## Instructions to follow
Below are some records; find each line that carries the word "Immm" and copy it.

## Exercise materials
BEGIN

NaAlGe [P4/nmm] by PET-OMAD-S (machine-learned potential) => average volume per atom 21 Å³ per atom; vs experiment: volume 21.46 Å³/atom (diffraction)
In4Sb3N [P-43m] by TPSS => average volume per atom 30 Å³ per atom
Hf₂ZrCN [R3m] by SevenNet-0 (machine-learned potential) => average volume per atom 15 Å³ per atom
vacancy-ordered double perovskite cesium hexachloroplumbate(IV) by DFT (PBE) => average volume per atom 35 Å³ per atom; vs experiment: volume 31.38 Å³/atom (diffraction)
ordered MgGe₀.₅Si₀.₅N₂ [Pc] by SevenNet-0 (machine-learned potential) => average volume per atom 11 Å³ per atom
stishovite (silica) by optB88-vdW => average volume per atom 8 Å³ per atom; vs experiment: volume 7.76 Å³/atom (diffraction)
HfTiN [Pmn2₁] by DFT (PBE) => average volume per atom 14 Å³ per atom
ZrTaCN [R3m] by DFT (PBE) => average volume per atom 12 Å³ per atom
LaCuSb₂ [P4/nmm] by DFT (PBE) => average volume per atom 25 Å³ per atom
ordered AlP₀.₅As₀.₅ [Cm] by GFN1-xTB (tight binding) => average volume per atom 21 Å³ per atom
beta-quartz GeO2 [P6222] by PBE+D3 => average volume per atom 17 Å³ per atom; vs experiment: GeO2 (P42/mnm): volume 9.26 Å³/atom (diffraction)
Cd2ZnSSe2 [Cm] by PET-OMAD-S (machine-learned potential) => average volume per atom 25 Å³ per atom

END
BEGIN

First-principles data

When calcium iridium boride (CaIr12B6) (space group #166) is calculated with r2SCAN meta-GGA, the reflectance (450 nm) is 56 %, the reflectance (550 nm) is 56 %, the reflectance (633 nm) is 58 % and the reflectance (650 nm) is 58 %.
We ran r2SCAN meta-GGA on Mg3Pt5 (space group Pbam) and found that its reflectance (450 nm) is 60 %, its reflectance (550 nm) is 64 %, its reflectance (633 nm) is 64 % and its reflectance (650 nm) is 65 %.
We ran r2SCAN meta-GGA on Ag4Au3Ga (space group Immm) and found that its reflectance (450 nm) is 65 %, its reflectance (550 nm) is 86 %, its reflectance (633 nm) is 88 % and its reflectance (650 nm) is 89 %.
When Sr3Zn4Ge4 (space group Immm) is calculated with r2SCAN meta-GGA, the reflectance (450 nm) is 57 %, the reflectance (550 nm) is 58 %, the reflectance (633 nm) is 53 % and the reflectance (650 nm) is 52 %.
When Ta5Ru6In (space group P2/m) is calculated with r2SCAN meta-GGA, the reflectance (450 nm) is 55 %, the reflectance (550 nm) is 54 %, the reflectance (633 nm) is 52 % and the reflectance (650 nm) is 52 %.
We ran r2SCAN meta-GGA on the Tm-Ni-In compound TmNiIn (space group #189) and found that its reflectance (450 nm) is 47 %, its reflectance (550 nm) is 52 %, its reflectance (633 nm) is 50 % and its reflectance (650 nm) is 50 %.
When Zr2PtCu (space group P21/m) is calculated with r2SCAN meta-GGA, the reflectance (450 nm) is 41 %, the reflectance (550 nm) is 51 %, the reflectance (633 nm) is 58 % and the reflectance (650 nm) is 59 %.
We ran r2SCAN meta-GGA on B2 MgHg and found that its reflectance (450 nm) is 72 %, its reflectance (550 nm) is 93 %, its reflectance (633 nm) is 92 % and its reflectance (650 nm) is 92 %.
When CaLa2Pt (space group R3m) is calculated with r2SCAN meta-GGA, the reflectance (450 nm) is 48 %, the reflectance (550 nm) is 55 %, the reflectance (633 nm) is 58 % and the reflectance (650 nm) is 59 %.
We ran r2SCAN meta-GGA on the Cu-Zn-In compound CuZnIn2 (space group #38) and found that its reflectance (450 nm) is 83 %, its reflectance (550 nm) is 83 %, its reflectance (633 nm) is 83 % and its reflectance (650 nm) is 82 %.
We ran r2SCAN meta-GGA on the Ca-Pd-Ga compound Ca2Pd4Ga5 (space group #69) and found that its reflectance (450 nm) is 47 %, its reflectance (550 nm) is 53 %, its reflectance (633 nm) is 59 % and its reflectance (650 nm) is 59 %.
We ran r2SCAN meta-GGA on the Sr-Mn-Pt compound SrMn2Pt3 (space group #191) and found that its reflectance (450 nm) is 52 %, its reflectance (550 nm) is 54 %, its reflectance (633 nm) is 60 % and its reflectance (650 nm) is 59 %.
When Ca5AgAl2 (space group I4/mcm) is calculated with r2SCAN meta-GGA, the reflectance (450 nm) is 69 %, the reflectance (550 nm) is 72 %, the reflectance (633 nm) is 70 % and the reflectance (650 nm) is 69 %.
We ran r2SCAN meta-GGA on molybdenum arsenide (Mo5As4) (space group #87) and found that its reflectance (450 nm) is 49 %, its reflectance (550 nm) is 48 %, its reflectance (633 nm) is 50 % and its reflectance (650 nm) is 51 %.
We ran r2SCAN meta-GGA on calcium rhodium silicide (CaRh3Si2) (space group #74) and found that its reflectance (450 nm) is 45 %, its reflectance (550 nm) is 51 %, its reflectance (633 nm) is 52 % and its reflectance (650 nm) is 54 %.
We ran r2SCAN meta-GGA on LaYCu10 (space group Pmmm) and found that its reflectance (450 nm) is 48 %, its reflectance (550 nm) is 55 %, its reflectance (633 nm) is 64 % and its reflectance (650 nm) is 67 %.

END

## Written answer
We ran r2SCAN meta-GGA on Ag4Au3Ga (space group Immm) and found that its reflectance (450 nm) is 65 %, its reflectance (550 nm) is 86 %, its reflectance (633 nm) is 88 % and its reflectance (650 nm) is 89 %.
When Sr3Zn4Ge4 (space group Immm) is calculated with r2SCAN meta-GGA, the reflectance (450 nm) is 57 %, the reflectance (550 nm) is 58 %, the reflectance (633 nm) is 53 % and the reflectance (650 nm) is 52 %.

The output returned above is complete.